**Assigned task:**
Check the three statements here against the text below about adding a monitoring service, answering yes or no for each and quoting the exact words that decide it. 1. The gem prometheus_exporter is included at present but not used. 2. One of the example alerts is sent when CPU usage stays above 80% for more than 10 minutes. 3. The update commands bring a gem up to new major versions.

**Excerpted passage:**
=======

Add monitoring service
At one point, MaMpf already made use of Prometheus but somehow that got into oblivion. Metrics can be very helpful in determining how fast our server responds and where there are bottlenecks. Prometheus seems a good choice, let's evaluate if the currently included (but not used) gem prometheus_exporter by discourse is still the one we want to go with.
❓ Some questions I'd like to get answered
- Number of logins, signups, signouts, user deletions
- What is the current/average RAM memory consumption (across different Puma workers, but also aggregated)
- What is the current/average CPU load (across different Puma workers, but also aggregated)
- What is the current latency.
- What disk space size do user submissions / other type of media demand?
- How many users do we have? How many logged in during the last 30 days? (keep in mind "Remember me" cookies)
- Maybe a tiny bit of anonymous user tracking: what are the most visited MaMpf sites
(and more fine-grained: most played videos etc.) - Show sidekiq stats, i.e. when are jobs scheduled, are there errors?
🚨 Alerts
Prometheus allows to send alerts (e.g. via mail) according to rules that we can define. E.g.
- Send an alert when the CPU usage stays above 90% for more than 10 minutes.
- Send an alert when we're running out of disk space (e.g. 80% of disk space used)
- Send an alert when the app becomes too sluggish, e.g. average latency of last 5 minutes being over 5s etc.
Access to the metrics
Of course, these metrics are not meant for public. I'm not yet sure where to show them. In all cases, there should be a nice responsible dashboard that only shows what we're asking for and that is customizable.
Some options for where this dashboard could be shown:
- Have a
/metricsendpoint as a password-protected zone. However, what if MaMpf is down, then we cannot even access our own metrics... - So maybe a better idea is to send the metrics internally to another server that is available via another URL and serves as an aggregator.
In all cases, I think it'd be beneficial if the steps to see the metrics are minimal, otherwise we won't often look at them. That means that I'd like to see them without being connected to Cisco, i.e. make them available to the WWW, but of course password-protected (just as an idea).
Error tracking
This might also be a good opportunity to show errors in a unified metrics dashboard (maybe in addition to sending mails, just to keep them as a last resort backup option).
Dependencies
It would be nice if a metrics dashboard could also show all versions of packages and where there are new ones available. Especially where there are new major versions available since our update commands only update the patch and minor versions of a gem. But this might also be better achievable in GitHub itself via Dependabot etc.
For a dashboard view over the data, we might want to use Grafana.
Also see the prometheus_exporter gem and the linked blog post that can serve as a guide on how to set things up.

=======

**Data provided:**

Relaxed structures from a DFT study of P on Se's site in free-standing monolayer MoSSe (Janus 2H)

They can include metastable forms and reference structures, such as a clean host or a free molecule. Learned potentials proposed many of the starting structures, and made any amorphous part.

A slab (Mo36PS36Se35, charge +2, net moment 3 μB), relaxed in r2SCAN+rVV10:
108
Lattice="19.4219 0 0 -9.7109 16.8198 0 0 0 19" pbc="T T F"
Se 9.713 1.871 7.846
Se 8.089 4.67 7.848
Se 11.331 4.673 7.849
Se 6.472 7.473 7.848
Se 9.713 7.476 7.848
Se -4.855 10.279 7.849
Se -1.619 10.276 7.845
Se 1.618 10.28 7.845
Se 4.859 10.278 7.844
Se 8.095 10.279 7.848
Se -3.239 13.083 7.846
Se 0.002 13.083 7.844
Se 3.239 13.081 7.845
Se -1.618 15.884 7.846
Se 1.618 15.888 7.845
Se 3.221 1.859 7.879
Se 6.467 1.869 7.852
Se 12.955 1.869 7.856
Se 16.203 1.866 7.878
Se -1.608 4.66 7.878
Se 1.601 4.659 7.88
Se 4.846 4.666 7.86
Se 14.578 4.668 7.863
Se -3.236 7.47 7.856
Se 0 7.478 7.853
Se 3.234 7.469 7.85
Se 12.949 7.47 7.851
Se 11.326 10.282 7.85
Se -6.477 13.085 7.855
Se 6.478 13.089 7.853
Se 9.714 13.094 7.863
Se -8.097 15.901 7.878
Se -4.854 15.884 7.856
Se 4.857 15.886 7.852
Se 8.101 15.904 7.88
P 0.001 1.87 8.101
Mo 6.483 0 9.544
Mo 9.707 0.002 9.538
Mo 8.093 2.798 9.54
Mo 11.332 2.807 9.542
Mo 6.476 5.608 9.544
Mo 9.706 5.608 9.541
Mo 12.949 5.6 9.546
Mo -1.617 8.411 9.544
Mo 1.623 8.417 9.542
Mo 4.85 8.412 9.538
Mo 8.093 8.404 9.54
Mo 11.334 8.413 9.541
Mo 14.561 8.413 9.543
Mo -3.231 11.217 9.539
Mo -0.005 11.217 9.537
Mo 3.24 11.207 9.537
Mo 6.478 11.215 9.54
Mo 9.705 11.216 9.546
Mo 12.949 11.207 9.543
Mo -4.855 14.015 9.545
Mo -1.616 14.01 9.538
Mo 1.623 14.02 9.537
Mo 4.849 14.016 9.542
Mo 3.234 16.813 9.543
Mo 0.006 0.012 9.597
Mo -1.609 2.8 9.596
Mo 1.605 2.792 9.593
Mo 4.854 2.799 9.557
Mo 14.566 2.8 9.559
Mo -3.23 5.611 9.561
Mo -0.006 5.625 9.561
Mo 3.233 5.607 9.556
Mo -8.084 14.02 9.56
Mo 8.088 14.017 9.558
Mo -6.462 16.807 9.564
Mo 6.465 16.816 9.56
S 3.258 1.849 11.091
S 6.482 1.865 11.07
S 9.712 1.869 11.063
S 12.94 1.864 11.068
S 16.165 1.853 11.093
S -1.614 4.695 11.095
S 1.61 4.697 11.087
S 4.856 4.673 11.074
S 8.092 4.67 11.064
S 11.326 4.672 11.066
S 14.566 4.675 11.077
S -3.239 7.487 11.069
S 0.003 7.497 11.074
S 3.238 7.483 11.069
S 6.472 7.477 11.063
S 9.712 7.476 11.063
S 12.946 7.474 11.066
S -4.852 10.28 11.064
S -1.617 10.283 11.064
S 1.619 10.285 11.061
S 4.857 10.279 11.062
S 8.09 10.275 11.065
S 11.327 10.278 11.066
S -6.465 13.073 11.071
S -3.232 13.08 11.065
S 0.003 13.083 11.061
S 3.233 13.077 11.062
S 6.465 13.077 11.068
S 9.713 13.081 11.075
S -8.069 15.876 11.097
S -4.836 15.876 11.075
S -1.612 15.881 11.063
S 1.613 15.884 11.064
S 4.842 15.877 11.074
S 8.072 15.877 11.092
S 0.001 1.872 11.156

A slab (Mo36PS36Se35, charge +1), relaxed in r2SCAN+rVV10:
108
Lattice="19.4219 0 0 -9.7109 16.8198 0 0 0 19" pbc="T T F"
Se 9.712 1.87 7.845
Se 8.09 4.672 7.85
Se 6.474 7.471 7.849
Se 9.712 7.475 7.847
Se -4.856 10.277 7.845
Se -1.619 10.279 7.844
Se 1.62 10.279 7.843
Se 4.857 10.278 7.844
Se 8.096 10.282 7.849
Se 11.328 10.281 7.85
Se -3.236 13.08 7.844
Se 0.001 13.082 7.84
Se 3.237 13.081 7.843
Se -1.616 15.885 7.844
Se 1.618 15.886 7.844
Se 3.219 1.864 7.892
Se 6.47 1.869 7.859
Se 12.954 1.869 7.86
Se 16.205 1.864 7.893
Se -1.605 4.658 7.893
Se 1.606 4.657 7.892
Se 4.845 4.665 7.869
Se 11.334 4.672 7.851
Se 14.578 4.665 7.87
Se -3.234 7.469 7.86
Se 0 7.479 7.858
Se 3.235 7.47 7.858
Se 12.95 7.472 7.85
Se -6.476 13.086 7.859
Se 6.478 13.086 7.858
Se 9.712 13.095 7.869
Se -8.097 15.903 7.892
Se -4.851 15.883 7.858
Se 4.852 15.883 7.859
Se 8.099 15.904 7.892
P 0 1.869 8.1
Mo 8.097 2.803 9.541
Mo 11.326 2.803 9.542
Mo 6.473 5.605 9.546
Mo 9.712 5.606 9.539
Mo 12.95 5.606 9.547
Mo -4.856 8.413 9.542
Mo -1.618 8.42 9.545
Mo 1.619 8.419 9.544
Mo 4.859 8.413 9.54
Mo 8.093 8.41 9.538
Mo 11.33 8.409 9.539
Mo -6.471 11.209 9.541
Mo -3.235 11.214 9.536
Mo 0.001 11.216 9.533
Mo 3.236 11.214 9.534
Mo 6.472 11.209 9.54
Mo 9.712 11.215 9.546
Mo -4.846 14.011 9.545
Mo -1.615 14.014 9.533
Mo 1.616 14.014 9.533
Mo 4.848 14.011 9.544
Mo -3.228 16.814 9.545
Mo 0.001 16.817 9.536
Mo 3.229 16.815 9.545
Mo 0.002 0.018 9.608
Mo -1.603 2.795 9.609
Mo 1.602 2.793 9.607
Mo 4.86 2.797 9.566
Mo 14.565 2.797 9.567
Mo -3.233 5.611 9.567
Mo 0.001 5.628 9.569
Mo 3.234 5.612 9.565
Mo -8.085 14.016 9.566
Mo 8.086 14.017 9.566
Mo -6.454 16.809 9.569
Mo 6.455 16.808 9.57
S 16.164 1.85 11.088
S 3.259 1.85 11.087
S 6.49 1.862 11.063
S 9.711 1.865 11.059
S 12.933 1.862 11.064
S -1.612 4.7 11.089
S 1.614 4.699 11.087
S 4.862 4.675 11.072
S 8.097 4.672 11.061
S 11.326 4.672 11.062
S 14.561 4.675 11.074
S -3.238 7.492 11.063
S 0.001 7.504 11.07
S 3.24 7.492 11.062
S 6.477 7.478 11.06
S 9.711 7.475 11.058
S 12.946 7.478 11.062
S -4.852 10.28 11.059
S -1.616 10.29 11.059
S 1.618 10.29 11.058
S 4.853 10.28 11.058
S 8.091 10.275 11.06
S 11.332 10.275 11.061
S -6.46 13.072 11.062
S -3.225 13.077 11.059
S 0.001 13.082 11.055
S 3.227 13.077 11.059
S 6.462 13.071 11.062
S 9.712 13.075 11.072
S -8.065 15.875 11.088
S -4.83 15.87 11.07
S -1.608 15.878 11.059
S 1.61 15.878 11.059
S 4.831 15.87 11.071
S 8.067 15.876 11.087
S 0 1.869 11.16

A slab (Mo36PS36Se35, charge +1), relaxed in r2SCAN+rVV10:
108
Lattice="19.4219 0 0 -9.7109 16.8198 0 0 0 19" pbc="T T F"
Se 3.26 1.87 7.887
Se 6.488 1.867 7.86
Se 9.711 1.867 7.857
Se 12.934 1.866 7.862
Se 16.161 1.869 7.888
Se -1.632 4.691 7.888
Se 1.631 4.691 7.887
Se 4.863 4.676 7.878
Se 8.095 4.674 7.855
Se 11.327 4.673 7.855
Se 14.559 4.676 7.879
Se -3.243 7.487 7.86
Se 0 7.466 7.884
Se 3.243 7.488 7.86
Se 6.477 7.476 7.855
Se 9.711 7.475 7.854
Se 12.945 7.476 7.855
Se -4.855 10.278 7.856
Se -1.617 10.277 7.859
Se 1.617 10.278 7.859
Se 4.855 10.279 7.857
Se 8.093 10.275 7.855
Se 11.329 10.275 7.855
Se -6.466 13.07 7.86
Se -3.236 13.083 7.859
Se 0 13.081 7.861
Se 3.237 13.083 7.86
Se 6.466 13.07 7.861
Se 9.711 13.072 7.879
Se -8.082 15.864 7.887
Se -4.863 15.889 7.883
Se -1.619 15.884 7.859
Se 1.62 15.884 7.86
Se 4.863 15.889 7.885
Se 8.082 15.864 7.888
P -0.001 1.868 8.628
Mo 9.711 5.607 9.547
Mo 8.093 8.409 9.547
Mo 11.329 8.409 9.547
Mo -3.236 11.213 9.549
Mo 12.949 11.204 9.55
Mo 3.229 0.004 9.587
Mo 6.484 0.003 9.558
Mo 12.938 0.003 9.559
Mo 16.193 0.004 9.588
Mo 4.889 2.792 9.57
Mo 8.1 2.805 9.55
Mo 11.321 2.805 9.551
Mo 14.533 2.792 9.572
Mo 1.781 2.896 9.635
Mo 17.641 2.897 9.636
Mo -3.245 5.64 9.571
Mo 0 5.597 9.587
Mo 3.245 5.64 9.571
Mo 6.486 5.613 9.553
Mo 12.935 5.613 9.553
Mo -1.627 8.416 9.558
Mo 1.627 8.416 9.558
Mo 4.862 8.415 9.551
Mo 14.56 8.415 9.55
Mo 0 11.212 9.552
Mo 3.236 11.213 9.55
Mo 6.473 11.204 9.551
Mo 9.711 11.198 9.553
Mo -8.067 13.992 9.571
Mo -4.854 14.005 9.557
Mo -1.619 14.016 9.551
Mo 1.619 14.016 9.552
Mo 4.854 14.005 9.559
Mo 8.067 13.992 9.572
Mo 9.711 16.631 9.635
Mo 0 16.818 9.55
S 0 1.868 11.019
S 3.317 1.865 11.145
S 6.506 1.867 11.087
S 9.711 1.868 11.074
S 12.915 1.867 11.088
S 16.105 1.865 11.146
S -1.655 4.742 11.146
S 1.656 4.742 11.145
S 4.877 4.684 11.079
S 8.101 4.675 11.075
S 11.321 4.676 11.075
S 14.545 4.684 11.079
S -3.252 7.504 11.087
S 0 7.489 11.082
S 3.252 7.503 11.087
S 6.482 7.48 11.075
S 9.711 7.475 11.069
S 12.94 7.48 11.075
S -4.855 10.279 11.073
S -1.62 10.285 11.078
S 1.619 10.285 11.078
S 4.855 10.278 11.075
S 8.092 10.269 11.075
S 11.331 10.269 11.075
S -6.456 13.054 11.087
S -3.232 13.077 11.077
S 0 13.081 11.074
S 3.232 13.077 11.079
S 6.457 13.054 11.088
S 9.711 13.056 11.079
S -8.049 15.817 11.145
S 8.05 15.817 11.146
S -4.843 15.877 11.081
S -1.612 15.882 11.078
S 1.612 15.882 11.079
S 4.843 15.877 11.083

A slab (Mo36PS36Se35, charge +1, net moment 2 μB), relaxed in r2SCAN+rVV10:
108
Lattice="19.4219 0 0 -9.7109 16.8198 0 0 0 19" pbc="T T F"
Se 9.71 1.87 7.847
Se 8.09 4.674 7.85
Se 11.334 4.671 7.85
Se 6.474 7.471 7.85
Se 9.71 7.475 7.848
Se 12.95 7.474 7.849
Se -4.858 10.277 7.846
Se -1.618 10.28 7.845
Se 1.62 10.277 7.845
Se 4.856 10.277 7.846
Se 8.096 10.282 7.85
Se 11.329 10.279 7.849
Se -3.236 13.08 7.845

=======

**Your response:**
1. Yes: "the currently included (but not used) gem prometheus_exporter"
2. No: "Send an alert when the CPU usage stays above 90% for more than 10 minutes."
3. No: "our update commands only update the patch and minor versions of a gem"